### WHAT YOU NEED TO DO
a - Using the article on boredom, give short answers to these, please.
(i) What were people in the study asked to sort by color?
(ii) At which university is Sandi Mann a senior psychology lecturer?
(iii) In which two places does the last paragraph tell readers not to scroll their time away?
b - In one to three sentences, explain why, according to Mann in the article on boredom, swiping and scrolling makes people more prone to boredom.

### DOCUMENT EXCERPT
####
5 Scientific Reasons Boredom Is Actually Good for You

Unplug, slow down, and embrace boredom



(Photo by Hutomo Abrianto on Unsplash)

Nowadays, we have much more to keep us occupied than ever before. We can text, go on social media, or even stream movies as we commute to work. We spend our weekends with more and more entertainment choices. We are already over stimulated and still crave more stimulation. If we don't have it, we feel bored.

Just a few generations ago, the chores necessary for the everyday living left people with little to no downtime, so boredom was seldom experienced.

A recent study about boredom says that it is the least understood emotion. While it is easy to find examples of how boredom can engender negative states like depression and lead to negative outcomes, researchers wanted to find out if there were positive outcomes to being bored.

In the study, people were asked to do a boredom-inducing task like sorting a bowl of beans by color. The group that was bored later performed better on an idea-generating or creative task than the control group who had previously participated in an exciting craft activity. The bored group consistently outperformed the crafters in idea quantity and quality. The researchers concluded being bored can improve productivity and creativity.

Sandi Mann, a senior psychology lecturer at the University of Central Lancashire and the author of The Upside of Downtime: Why Boredom Is Good also researched whether there were positive outcomes from being bored.

Mann's book explores the causes and consequences of boredom in the fast-paced 21st century. In her book, Mann described how we act, react and cope when we are bored, and she encourages people to embrace boredom.

Unplugging is essential. “We’re trying to swipe and scroll the boredom away, but in doing that, we’re actually making ourselves more prone to boredom, because every time we get our phone out, we’re not allowing our mind to wander and to solve our own boredom problems,” Mann writes.

So, when you are waiting in line at the supermarket or on the bus, don't scroll your time away, allow yourself to be bored and reap the benefits.
####
### SUPPLIED MATERIAL
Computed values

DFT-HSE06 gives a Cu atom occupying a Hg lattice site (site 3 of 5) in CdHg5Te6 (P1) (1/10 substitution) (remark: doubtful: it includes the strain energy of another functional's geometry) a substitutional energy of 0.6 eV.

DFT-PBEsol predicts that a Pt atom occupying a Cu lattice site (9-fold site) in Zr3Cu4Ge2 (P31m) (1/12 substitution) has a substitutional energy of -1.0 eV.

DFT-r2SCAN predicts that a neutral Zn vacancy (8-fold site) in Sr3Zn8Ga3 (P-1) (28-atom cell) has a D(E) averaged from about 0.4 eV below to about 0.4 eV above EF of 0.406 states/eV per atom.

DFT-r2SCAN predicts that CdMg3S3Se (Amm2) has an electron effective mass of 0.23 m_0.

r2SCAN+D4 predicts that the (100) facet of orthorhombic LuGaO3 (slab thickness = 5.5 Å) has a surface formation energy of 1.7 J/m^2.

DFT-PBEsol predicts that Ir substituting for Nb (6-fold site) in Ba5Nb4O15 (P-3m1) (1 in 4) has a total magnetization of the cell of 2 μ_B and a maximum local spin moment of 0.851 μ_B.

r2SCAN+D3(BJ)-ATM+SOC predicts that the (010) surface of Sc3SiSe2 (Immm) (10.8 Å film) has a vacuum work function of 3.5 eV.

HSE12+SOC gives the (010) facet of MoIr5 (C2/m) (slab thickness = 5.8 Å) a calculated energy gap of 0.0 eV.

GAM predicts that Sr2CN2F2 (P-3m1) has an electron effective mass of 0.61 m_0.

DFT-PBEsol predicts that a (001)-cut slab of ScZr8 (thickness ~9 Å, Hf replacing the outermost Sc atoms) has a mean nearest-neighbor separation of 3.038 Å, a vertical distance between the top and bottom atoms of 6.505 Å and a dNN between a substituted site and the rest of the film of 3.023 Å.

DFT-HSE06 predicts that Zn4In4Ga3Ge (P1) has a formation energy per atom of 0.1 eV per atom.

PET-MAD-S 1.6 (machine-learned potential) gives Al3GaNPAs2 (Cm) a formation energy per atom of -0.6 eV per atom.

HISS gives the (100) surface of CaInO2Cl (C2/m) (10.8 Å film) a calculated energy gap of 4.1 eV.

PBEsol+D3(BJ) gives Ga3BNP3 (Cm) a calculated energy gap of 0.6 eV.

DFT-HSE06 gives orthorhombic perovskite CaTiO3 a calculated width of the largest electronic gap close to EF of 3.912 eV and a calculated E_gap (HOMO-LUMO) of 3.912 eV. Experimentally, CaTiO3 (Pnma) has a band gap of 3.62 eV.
####
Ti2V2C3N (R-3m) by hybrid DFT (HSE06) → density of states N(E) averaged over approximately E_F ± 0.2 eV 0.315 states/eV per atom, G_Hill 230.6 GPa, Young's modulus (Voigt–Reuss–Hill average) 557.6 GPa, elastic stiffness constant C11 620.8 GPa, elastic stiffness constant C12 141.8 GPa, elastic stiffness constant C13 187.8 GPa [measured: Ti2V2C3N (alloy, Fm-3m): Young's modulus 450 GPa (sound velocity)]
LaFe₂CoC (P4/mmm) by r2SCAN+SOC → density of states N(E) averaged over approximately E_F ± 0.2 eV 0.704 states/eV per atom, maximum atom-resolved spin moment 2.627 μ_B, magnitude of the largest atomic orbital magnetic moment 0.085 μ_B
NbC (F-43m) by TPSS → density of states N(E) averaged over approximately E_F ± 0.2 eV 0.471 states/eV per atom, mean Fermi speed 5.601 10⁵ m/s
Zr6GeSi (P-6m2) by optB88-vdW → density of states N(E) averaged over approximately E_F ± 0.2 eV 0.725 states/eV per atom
####
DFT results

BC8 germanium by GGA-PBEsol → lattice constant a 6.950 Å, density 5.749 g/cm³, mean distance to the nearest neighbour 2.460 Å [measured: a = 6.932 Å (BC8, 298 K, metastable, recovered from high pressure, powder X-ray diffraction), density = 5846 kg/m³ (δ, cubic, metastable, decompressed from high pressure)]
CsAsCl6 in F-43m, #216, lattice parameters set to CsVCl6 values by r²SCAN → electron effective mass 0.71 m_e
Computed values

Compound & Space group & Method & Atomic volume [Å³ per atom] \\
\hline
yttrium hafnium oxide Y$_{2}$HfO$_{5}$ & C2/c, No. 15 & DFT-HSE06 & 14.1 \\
####
### SOLUTIONS TO THE EXERCISE
a -
(i) A bowl of beans.
(ii) The University of Central Lancashire.
(iii) In line at the supermarket and on the bus.

b - Every time we get our phone out, we do not allow our mind to wander and to solve our own boredom problems. That is why trying to swipe and scroll the boredom away actually makes us more prone to it.